## Data Attributes (Cont.)

**Course Des****c****r****iption**

Continuing the discussion on attributes and their types, this video explains the subtypes of attributes. This brief introduction to the most important categories and subcategories of data attributes is essential to get acquainted with the world of data science.

**What You'll Learn**

**>**Categorical and non-categorical attributes

**>**Ordinal and nominal attributes

**>**Interval and ratio variables

So, within these two big categories of attributes, we have some subsets that are also important to think about. One of the most important of these is the distinction between categorical attributes and non-categorical attributes.

Categorical attributes are discrete attributes that specifically have a finite set of values that they are allowed to take. There are several examples here. And within categorical, there are two useful subsets. So categorical attributes are any attributes that have only a finite set of values. If that finite set of values has a natural ordering – this is something like rankings or grades or clothing sizes – we call that an ordinal attribute. Ordinal means that it has an order – pretty straightforward linguistics there. Ordinal attributes are nice because we can code them as integers and maintain the ordering between them. We don’t have to treat them particularly special.

Most categorical variables are what we call nominal categorical variables or attributes. Nominal attributes have no inherent ordering to them. Eye color, zip codes, ID numbers, hair color, whether someone is married or not or divorced or living with a partner. There’s no way you can say, “Oh yes, blue should have a value of 5 and green should have a value of 2 because I don’t like green eyes.” There’s no ordering that you can put into those variables. So, for nominal attributes, in particular, we have to be careful about handling.

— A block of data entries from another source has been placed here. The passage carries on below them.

Li3AsI [P63/mmc]; r²SCAN+rVV10; volume 24 Å³/atom
Na7Sn2H [Cmcm]; r2SCAN meta-GGA; ΔEf -0.2 eV per atom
- pyrochlore Ir2La2O7: PBEsol electronic density of states near the Fermi level (within about 0.4 eV) 0.402 states/eV per atom
- Zr3Ge2 (P4/mbm, tetragonal), substitutional hafnium on the zirconium site (6-fold site), dopant: Hf, 16.7%: HSE06 electronic density of states near the Fermi level (within about 0.4 eV) 0.574 states/eV per atom
- Sn3Ti2SSe9 (P1, triclinic), neutral antisite sulfur on the selenium sublattice (site 8 of 9), cell size N_atoms = 30: rVV10 electronic density of states near the Fermi level (within about 0.4 eV) 0.390 states/eV per atom
- A15 PdV3, substitutional silver on the vanadium site, 1 of 24 replaced: HSE06 electronic density of states near the Fermi level (within about 0.4 eV) 0.761 states/eV per atom
- Sc2IrCo (Fm-3m), neutral Co-on-Ir antisite, 32-atom cell: r2SCAN electronic density of states near the Fermi level (within about 0.4 eV) 0.410 states/eV per atom, degree of spin polarisation around EF -9.32 %, net magnetic moment of the simulation cell (spin only) 3.132 μB, maximum site-projected spin moment 1.282 μB
- PtPd2B2 (C2, monoclinic): LDA electronic density of states near the Fermi level (within about 0.4 eV) 0.165 states/eV per atom
- Hf3Zr3TaN8 (R-3m), neutral Zr vacancy, 30-atom cell: vdW-DF3-opt1 electronic density of states near the Fermi level (within about 0.4 eV) 0.206 states/eV per atom
- WC-type zirconium monotelluride, substitutional scandium on the zirconium site, 1 of 18 replaced: r2SCAN+SOC electronic density of states near the Fermi level (within about 0.4 eV) 0.297 states/eV per atom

Other useful types to think about, in terms of variable types that allow us to treat them especially in ways that are useful, that are easier, on the continuous side, are interval and ratio variables. You can certainly have intervals or ratios that are discrete but for the most part, you see them as real or as continuous. Interval variables are a variable where the measurement is a measurement, basically, where the difference between two values is constant and meaningful. For instance, with temperature, say, the temperature in Celsius, a temperature of 100 degrees and a temperature of 90 degrees have the same difference in heat between them as a heat of 80 degrees and a heat of 90 degrees. Interval variables are basically continuous variables that have a nice metric we can assign them that gives us some nice handling.

Something like the decibel scale, on the other hand, is much harder to handle as an interval, because the decibel scale, if you’re thinking about the actual intensity of the sound, it’s a logarithmic scale. So, the difference between three decibels and four decibels is smaller than the difference between 13 and 14 decibels. So that’s an example of a continuous variable that isn’t an interval variable.